THE SANTA CLARA
October 13, 2016
The Chicago Cubs, originally called the White Stockings, date back to 1876. This makes the franchise 140 years old.
The last 108 of those years have been spent in sheer agony as each attempt by the North Siders to claim their fourth World Series title has fallen short.
Their losing streak is the longest in Major League Baseball history and has made them the butt of every joke. But this, this is their year. Why? For starters, they finally don’t suck.
Chicago’s been the favorite to win the Series since the preseason. Jake Arrieta, Jon Lester and up-and-comer Kyle Hendricks shine on the mound and the Cubs have a stellar outfield to back them up, should anyone connect with a pitch (not likely).
a pitch (not likely). With John Lackey, Jason Hammel and Aroldis Chapman ready to do battle incase the series stretches to seven games, the Cubs have no need to sweat about running low on fresh arms.
Their offense is nothing to scoff at either. Kris Bryant may be the best player in the game, and players like Anthony Rizzo and Ben Zobrist will soon get out of their playoff slumps.
Anyway you look at it, the Cubs are the best team in baseball.
And this team has fun. Okay, they’re athletes and they are literally paid to play a game but there’s something different about this year’s squad. They want it more, and the fans can feel it.
Chicago native, diehard Cubs fan and senior communications major James LeClercq explained the hype as only a true Cubbie can, “This team is something special. (It’s) filled with young athletes dedicated to the game. They aren’t focused on curses or goats, they are focused on the next pitch and the next at bat. This team has more heart than any team in baseball. This system that (manager) Joe Maddon has instilled in his players has revolutionized baseball for centuries to come.”
Chicago is even at two games apiece with the Dodgers in the National League Championship Series. They need two more wins to clinch their spot in the World Series, where they’ll face the Cleveland Indians.
But it’s time to stop pretending that the city of Cleveland will win two straight championships after their 52- year title drought. It’s time for Chicago’s curse to break.
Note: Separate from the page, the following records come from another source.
Relaxed structures: Pm-3m LaAlO3(110) on Pnma Sb2S3(101)

3 cells of LaAlO3(110) on 1 of Sb2S3(101), with [001] along [010]; the film is strained by +1.7% and +0.1% in the plane and −0.4% along its normal. The learned potential PET-MAD placed the film on the substrate, for up to three pairs of terminations. DFT then relaxed up to 6 Å on each side of the interface, with the rest of the substrate held and the rest of the film rigid, and the same atoms of each slab alone.

The strained slab of Pm-3m LaAlO3(110) alone (21 Al, 21 La and 63 O atoms), relaxed in r2SCAN+rVV10:
105
Lattice="3.8389 0 0 0 16.0262 0 0 0 32" pbc="T T F"
O 0.959 1.157 7.019
O 0.959 6.499 7.019
O 0.959 11.841 7.019
La 2.878 0.181 7.938
La 2.878 5.523 7.938
La 2.878 10.865 7.938
O 2.878 2.896 7.965
O 2.878 8.238 7.965
O 2.878 13.581 7.965
Al 0.959 2.629 8.098
Al 0.959 7.971 8.098
Al 0.959 13.313 8.099
O 0.959 4.211 9.151
O 0.959 9.553 9.151
O 0.959 14.895 9.151
O 0.958 1.581 9.554
O 0.959 6.923 9.554
O 0.958 12.265 9.554
Al 0.959 0.105 10.668
O 2.878 0.08 10.66
La 2.878 2.803 10.694
Al 0.959 5.447 10.668
O 2.878 5.422 10.66
La 2.878 8.145 10.694
Al 0.959 10.789 10.668
O 2.878 10.764 10.66
La 2.878 13.487 10.694
O 0.958 4.038 11.929
O 0.959 9.38 11.929
O 0.958 14.722 11.929
O 0.958 1.352 12.095
O 0.959 6.694 12.095
O 0.959 12.036 12.095
La 2.878 0.104 13.341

As a Red Sox fan, it stings to admit that this was not our year. The loss of Big Papi is not something I am comfortable discussing yet. But I’ll admit, it feels good to (temporarily) shift my support to a team that needs a win more than anyone, and deserves a win too.
And I can’t help but think about what a championship would mean to all of the dyed-in-the-wool fans who have borne 100 years of misery and stuck by the blue and red regardless.
“I love this team more than anything in the world and I will cry when they do it,” LeClercq said. “I have saved money from every paycheck for my World Series fund and I will be there, crying with happiness like a baby. This is the year.”
I mean, come on. This drought, this team, this chance—this is what baseball, and life, are all about. This is their year. Go, Cubs, go!